The story picks up right from the end of The Feast of Steven with the TARDIS crew celebrating Christmas when the Ship collides with another timeship in the Vortex. The crews of both ships are flung on an alien beach, beginning a journey that will take Steven and Sara into an alien jungle, the depths of the TARDIS itself, and East Berlin during the Cold War…
Suffice it to say that The Anachronauts is another minor triumph for all involved. It’s more of a “normal” adventure than we’ve seen for Sara and Steven in other Guerrier stories (no post-mortem tales or new companions), but Guerrier continues to write the two characters with a depth of characterisation they probably never received on screen. I especially like the moments in the second episode where Sara and Steven talk by the fire in the cave, and much of their arguments in the last episode were very good, too. There are no life-changing events here as in the other Steven and Sara stories, but we do get some small flecks of added depth for both characters.
And of course, both Purves and Marsh rise to the scripts. Not that I would expect them to do otherwise by this point. They trade off narrating episodes: One and Three are from Steven’s perspective, while Two and Four are from Sara’s, each of them reading in their own character’s dialogue in the other’s episodes. Plus, Purves reads all of the Doctor’s dialogue, continuing on from the convention established in the Harper stories, and Marsh fills in as another female character.
There was one aspect of the trade-off approach that did not work for me, though: the recaps. In classic Doctor Who tradition, the beginning of each episode sees a recapitulation of the events of the previous one… but despite the perspective changing, the narration of these recaps is exactly the same except for a few relevant nouns. It jars you out of the illusion that Sara and Steven are actually telling these stories for them to pick the exact same phrases and emphasise the exact same events and feelings. But it is a minor quibble.

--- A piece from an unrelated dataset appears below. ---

1.0 eV on average (about 80%).", "In a random 32 steps with a whole barrier, a harder search from another seed moved that by a mean 0.02 eV (2%), and lowered no highest saddle by over 0.05 eV. Of eight with a partial or stray path, it lowered one by 1.05 eV (75% of those barriers' mean). Of 11 with no barrier, it gave a saddle in one. Of 127 steps that were searched with several choices of relay for the proton, which can't change the reaction energy, missed lower forms made that differ by over 0.1 eV (15% of its mean size) in seven, and by over 0.4 eV in two.", "Energies are electronic ones, extrapolated to no smearing, with no zero-point, thermal or entropy terms and no spin–orbit coupling. They hold for this slab and coverage, and the slab's size wasn't varied for this case."], "doubts": ["The crystal's own narrow channels run straight through the slab, to its held back."], "reacting_bonds": {"mechanism_searched": "The reacting Si atom gains OH, and the N atom from which it parts gains H.", "site_and_mechanism": "directly", "bonds_to_form": ["Si85–O160", "N133–H161"], "bonds_to_break": ["O160–H161", "Si85–N133"]}, "outcome": "Two saddles were found on the path.", "values": [{"quantity": "barrier", "definition": "The energy of saddle 1 less that of the path's start. It's the path's largest rise from a minimum to a later saddle.", "eV": {"r²SCAN+rVV10": 1.57, "CCSD(T) on a cluster": 1.71, "HSE06-D3(BJ)": 1.61, "rev-vdW-DF2": 1.52, "RPBE": 1.77, "ωB97M-V": 1.65}, "agreement": "The slab's 4 methods with dispersion span 0.13 eV, or 8% of r²SCAN+rVV10's value.", "zero_point_term_to_add_eV": {"r²SCAN+rVV10": 0.02}}, {"quantity": "saddle's energy from the gas", "definition": "The energy of saddle 1 less that of the reactants apart. It's negative where the saddle lies below the gas's level.", "eV": {"r²SCAN+rVV10": 1.12, "CCSD(T) on a cluster": 1.32, "HSE06-D3(BJ)": 1.2, "rev-vdW-DF2": 1.12, "RPBE": 1.64, "ωB97M-V": 1.26}, "agreement": "The slab's 4 methods with dispersion agree on the sign, and span 0.14 eV, or 12% of r²SCAN+rVV10's value. RPBE, without dispersion, has the same sign as r²SCAN+rVV10.", "zero_point_term_to_add_eV": {"r²SCAN+rVV10": 0.11}}, {"quantity": "reverse barrier", "definition": "The energy of saddle 1 less that of the path's end. It's the largest such rise on the way back from the path's end.", "eV": {"r²SCAN+rVV10": 2.13, "CCSD(T) on a cluster": 2.24, "HSE06-D3(BJ)": 2.12, "rev-vdW-DF2": 2.02, "RPBE": 2.18, "ωB97M-V": 2.19}, "agreement": "The slab's 4 methods with dispersion span 0.17 eV, or 8% of r²SCAN+rVV10's value.", "zero_point_term_to_add_eV": {"r²SCAN+rVV10": -0.02}}, {"quantity": "adsorption energy", "definition": "The energy of the path's start less that of the reactants apart. It's negative where the gas binds, before it reacts. Only places near the reacting sites were searched.", "eV": {"r²SCAN+rVV10": -0.45, "CCSD(T) on a cluster": -0.39, "HSE06-D3(BJ)": -0.41, "rev-vdW-DF2": -0.4, "RPBE": -0.13, "ωB97M-V": -0.39}, "agreement": "The slab's 4 methods with dispersion agree on the sign, and span 0.06 eV, or 13% of r²SCAN+rVV10's value. RPBE, without dispersion, has the same sign as r²SCAN+rVV10.", "zero_point_term_to_add_eV": {"r²SCAN+rVV10": 0.09}}, {"quantity": "reaction energy", "definition": "The energy of the products apart less that of the reactants apart. It's negative where the step releases energy. The surface after was relaxed from this path's end, and may not be in its lowest form.", "eV": {"r²SCAN+rVV10": -0.74, "CCSD(T) on a cluster": -0.69, "HSE06-D3(BJ)": -0.67, "rev-vdW-DF2": -0.7, "RPBE": -0.75, "ωB97M-V": -0.68}, "agreement": "The slab's 4 methods with dispersion agree on the sign, and span 0.07 eV, or 9% of r²SCAN+rVV10's value. RPBE, without dispersion, has the same sign as r²SCAN+rVV10.", "zero_point_term_to_add_eV": {"r²SCAN+rVV10": 0.03}}, {"quantity": "reaction energy before anything leaves", "definition": "The energy of the path's end less that of the reactants apart.", "eV": {"r²SCAN+rVV10": -1.01, "CCSD(T) on a cluster": -0.93, "HSE06-D3(BJ)": -0.92, "rev-vdW-DF2": -0.9, "RPBE": -0.55, "ωB97M-V": -0.92}, "agreement": "The slab's 4 methods with dispersion agree on the sign, and span 0.11 eV, or 11% of r²SCAN+rVV10's value. RPBE, without dispersion, has the same sign as r²SCAN+rVV10.", "zero_point_term_to_add_eV": {"r²SCAN+rVV10": 0.13}}, {"quantity": "desorption energy of what leaves", "definition": "The energy of the products apart less that of the path's end. It includes the surface's relaxation afterwards, and no barrier to it was searched for.", "eV": {"r²SCAN+rVV10": 0.27, "CCSD(T) on a cluster": 0.23, "HSE06-D3(BJ)": 0.25, "rev-vdW-DF2": 0.2, "RPBE": -0.21, "ωB97M-V": 0.24}, "agreement": "The slab's 4 methods with dispersion agree on the sign, and span 0.07 eV, or 26% of r²SCAN+rVV10's value. RPBE, without dispersion, has the opposite sign to r²SCAN+rVV10.", "zero_point_term_to_add_eV": {"r²SCAN+rVV10": -0.1}}], "rate_constants": {"about": "log₁₀ of rates in s⁻¹ over one saddle at one site, by harmonic transition-state theory. Each takes its method's energies, and r²SCAN+rVV10's quantum vibrations of the atoms that the zero-point terms cover, with those under 50 cm⁻¹ raised to that. The spread is that of the methods with dispersion. It isn't the whole error, since tunnelling, other paths, anharmonic motion and the other atoms' entropy are left out. None is given where a barrier is too low for the theory, or from a molecule that the method binds by under 3kT. They haven't been checked against measurements, and aren't rates of growth or etching.", "tables": [{"of": "From the gas over saddle 1. It's for a free site and an ideal gas at 1 Torr, and holds while adsorbed molecules mostly desorb again. None is given where they would mostly fill the site.", "rates": [{"celsius": 25, "log10_per_second": {"r²SCAN+rVV10": -18.5, "CCSD(T) on a cluster": -21.8, "HSE06-D3(BJ)": -19.8, "rev-vdW-DF2": -18.5, "RPBE": -27.2, "ωB97M-V": -20.9}, "spread_in_decades": 3.3}, {"celsius": 250, "log10_per_second": {"r²SCAN+rVV10": -9.8, "CCSD(T) on a cluster": -11.7, "HSE06-D3(BJ)": -10.6, "rev-vdW-DF2": -9.9, "RPBE": -14.8, "ωB97M-V": -11.2}, "spread_in_decades": 1.9}, {"celsius": 600,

The double plot, with Steven and Sara first trapped on an island, and then in Berlin is fine. I was perhaps disappointed with the way that both sections of the story concluded, but up until that point, each was a cracking, suspenseful tale. The choice of 1966 Berlin is particularly inspired. To the viewer of the Doctor Who of the era, it would have been contemporary (and probably not even performed), but to Sara, Steven, and the listener, it’s an historical story — a nice disjunction. (It’s also a nice touch that the Doctor disappears for a while; one can imagine William Hartnell taking one of his traditional vacations!)
The First Doctor stories are consistently among Big Finish’s finest Companion Chronicles. I don’t know what about 1963-66 makes stories set in that era work so seemingly effortlessly, but I’m glad that Simon Guerrier, Peter Purves, and Jean Marsh all captured it once again in The Anachronauts, and I hope we continue to see story after story from this incredibly strong team.
The Anachronauts (by Simon Guerrier; starring Peter Purves, Jean Marsh) was released by Big Finish Productions in January 2012.